___ EXCERPT PROVIDED ___

14-15 November 2018
|European Case Law Identifier:||ECLI:EP:BA:2014:T192909.20140214|
|Date of decision:||14 February 2014|
|Case number:||T 1929/09|
|IPC class:||G06F 17/00
|Language of proceedings:||EN|
|Download and more information:||
|Title of application:||Server-side web summary generation and presentation|
|Applicant name:||Yodlee.com, Inc.|
|Relevant legal provisions:||
|Keywords:||Inventive step - (no)|
Summary of Facts and Submissions
I. The applicant (appellant) appealed against the decision of the examining division refusing European patent application no. 00923475.8 which had been filed as international application PCT/US00/10411.
II. In the contested decision, the examining division held, inter alia, that the claims of the application as originally filed did not fulfil the requirements of Article 56 EPC.
According to the examining division, the basic idea of the present application was to facilitate the life of a user who normally had to provide some personal information for accessing certain web pages. However, facilitating the life of a user could not be seen as a technical problem. Also the proposed solution was essentially an administrative solution, whereas the technical features recited in claim 1 related to notorious Internet equipment.
Hence, the person skilled in the art who had to implement the teaching of the application would do it in a straightforward manner without involving an inventive step.
III. In the statement of grounds of appeal dated 16 September 2009, the appellant requested that the decision under appeal be set aside, and furthermore declared that, if the Board were not able to set aside the decision refusing the patent, one or more sets of limited claims would be prepared and "filed in the form of one or more auxiliary requests duly in preparation of oral proceedings" which had been requested with the notice of appeal.
IV. In a communication dated 28 November 2013 accompanying the summons to oral proceedings, the Board assumed that the appellant's requests implicitly included the grant of a patent on the basis of the original application documents.
As to the patentability of the alleged invention, the Board expressed, inter alia, the provisional opinion that the subject-matter of claim 1 did not appear to provide a technical solution to a technical problem (Articles 52 and 56 EPC).

___

__WHAT TO PRODUCE__.
Do these statements agree with the text on the Yodlee.com patent appeal? For each one, answer yes or no and quote the words that decide it.
1. The examining division regarded facilitating the life of a user as a technical problem.
2. The statement of grounds of appeal bears the date 16 September 2009.
3. The Board's communication of 28 November 2013 accompanied the summons to oral proceedings.

___ DATASET EXCERPT ___

At the rev-vdW-DF2 level, CrSb3Se6S2 (C2/m) shows a volume of 25 Å³/atom. At the PBEsol level, CaLaLiIn (P42/mmc) shows a volume of 28 Å³/atom. According to PBEsol, monoclinic Co-Pd-Pt compound Co4PdPt3 (Cm, #8) has a volume of 13 Å³/atom. At the PET-OMat-S (machine-learned potential) level, triclinic Ru-Ir-Ni-Al compound RuIrNi3Al5 (P1, #1) shows a volume of 14 Å³/atom. At the r2SCAN level, monoclinic BaGeNa2SSe3 (Cm, #8) (+2% (001) biaxial strain) shows a volume of 28 Å³/atom. At the r2SCAN level, rhombohedral scandium aluminum gallium nitride Sc5AlGaN7 (R3m, #160) (-1.5% (0001) biaxial strain) shows a volume of 10 Å³/atom. According to SevenNet-0 (machine-learned potential), Mg2Au3Ag4 (C2/m) (at 10 GPa) has a volume of 17 Å³/atom. At the PET-OMat-S (machine-learned potential) level, monoclinic In2S2ScSi (C2/c, #15) (at a pressure of 2 GPa) shows a volume of 22 Å³/atom. According to PBEsol, tetragonal CCl6Sr6Te (P4/mmm, #123) has a volume of 30 Å³/atom. According to PBEsol, monoclinic C4H7I2NTe2 (Cc, #9) has a volume of 17 Å³/atom. At the PET-OMAD-S (machine-learned potential) level, HfScCu2Si2 (P21/m) (+1.2% biaxial strain in the (100) plane) shows a volume of 15 Å³/atom. At the vdW-DF2 level, inverse perovskite OSnSr3 shows a volume of 29 Å³/atom. At the PBEsol level, tetragonal GeI4K2 (I4/mmm, #139) shows a volume of 42 Å³/atom. According to AM05, hexagonal Sr-Au-Ga compound SrAu3Ga2 (P6/mmm, #191) has a volume of 20 Å³/atom. At the GFN1-xTB (tight binding) level, trigonal HgPb5SeTe5 (P3m1, #156) shows a volume of 29 Å³/atom. According to PET-OMat-S (machine-learned potential), tetragonal Pt-Pd-Cu compound PtPd2Cu9 (P4/mmm, #123) (under uniaxial strain of -3% in the [100] direction) has a volume of 13 Å³/atom. At the PBEsol level, Ge8Bi2AsP3 (Pm) shows a volume of 20 Å³/atom. According to r2SCAN, Gd2Fe2O3Se2 (I4/mmm) has a volume of 16 Å³/atom. According to PBEsol, cubic Mo-Rh compound Mo3Rh (Pm-3n, #223) has a volume of 15 Å³/atom. According to PBEsol, tetragonal gold gallium antimonide Au4Ga3Sb (I4/mmm, #139) has a volume of 20 Å³/atom. At the r2SCAN level, tetragonal ClGdS (P4/nmm, #129) shows a volume of 22 Å³/atom. At the PBEsol level, orthorhombic lead cadmium tin telluride Pb2CdSnTe4 (Cccm, #66) shows a volume of 31 Å³/atom. According to PBEsol, orthorhombic GePt2Sn (Fdd2, #43) has a volume of 18 Å³/atom. According to MACE-MPA-0 (machine-learned potential), monoclinic Mn-Pt-Co compound MnPt2Co3 (C2/m, #12) has a volume of 13 Å³/atom.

___

__TASK SOLUTION__.
1. No: "facilitating the life of a user could not be seen as a technical problem"
2. Yes: "the statement of grounds of appeal dated 16 September 2009"
3. Yes: "a communication dated 28 November 2013 accompanying the summons to oral proceedings"